Extensive work has been done and continues to be done to ensure that our existing infrastructure is climate resilient and can last a very long time. Some very notable examples of the improvements to our country’s infrastructure include the repairing of all schools through this country during the August vacation of 2001 to prepare for the new school term. Apart from this, the ULP has constructed 11 new schools across the country from Sandy Bay in the north to Union Island in the south and done extensive renovations of other schools adding labs and other facilities. This was necessary to accommodate the increase in students attending secondary schools through the implementation of the education revolution that has universal access to secondary education as a critical pillar.
Residents north of the dry river, no longer suffer the indignity of having to take off their shoes to cross the river on foot, or the challenges of being unable to get across in heavy rains, because of the well-constructed bridge. This ULP government understood that for any development to take place above the dry river, the access had to be improved and therefore moved swiftly to construct the bridge with the assistance of our friends from Taiwan. Today the bridge stands as a reminder that there is no limit to what we can achieve, since the previous government said such a project was impossible.
It would be incomplete to discuss infrastructure development in SVG without mentioning the construction of the Argyle International Airport, the single largest capital project ever undertaken in this country. For 17 years prior to the ULP taking office, the previous government dangled the prospect of an international airport as a political gimmick before the citizens of this country but never delivered. Today our country has the newest and most picturesque airport in the region that receives direct international flights from Toronto, New York, Miami and London.

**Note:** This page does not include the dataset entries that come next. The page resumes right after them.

At the ML-r²SCAN+rVV10 with HSE06 band edges level, Pt (111) deposited on ScAlN2 (100) [wurtzite (11-20)] (remark: this method failed a lab check) shows an n-type Schottky barrier of 2.6 eV.

According to ML-r²SCAN+rVV10, InGa3N4 (010) [wurtzite (11-20)]/cubic ZnS (110), lattice match 3 (remark: this method failed a lab check) has a work of separation of 0.9 J/m2.

At the ML-r2SCAN level, La6FePd2 (#14) shows a predicted Eg of 0.0 eV.

At the ML-r²SCAN with HSE06's shift level, a-S35Si35Ti30 (remark: a learned potential made the glass; this method failed a lab check) shows a predicted optical band gap Eg from the Tauc plot of 2.0 eV.

According to ML-r2SCAN, GaN (10-10) covered by Sc5Si3 has a specific interfacial energy of -0.2 J/m2.

At the ML-r2SCAN level, Mn3SiN2 (#11) shows a mean linear CTE at 300 K of 11 ppm/K.

At the ML-r²SCAN+rVV10 level, C9H11I2SO2 (#12) shows a shear modulus G of 5 GPa.

At the ML-r2SCAN level, the TbPd4Au(100) surface (#216) shows an E_vac − EF of 4.6 eV.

# Approximate values from a learned model for real and hypothetical materials (not calculations)

With ML-r2SCAN+U, we obtain for AlIrO4 in Cmmm a predicted band gap of 0.08 eV.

It is conceivable that many Vincentians alive today never thought they would live to see a bridge over the dry river in Rabacca nor an international airport, since both seemed impossible. As we celebrate 43 years of independence on October 27th, we can reflect on how far we have come and what exactly it means for our country. We have made many gains on our developmental journey since 1979, but more so, since 2001 and our pledge to you is that together we will lift SVG higher.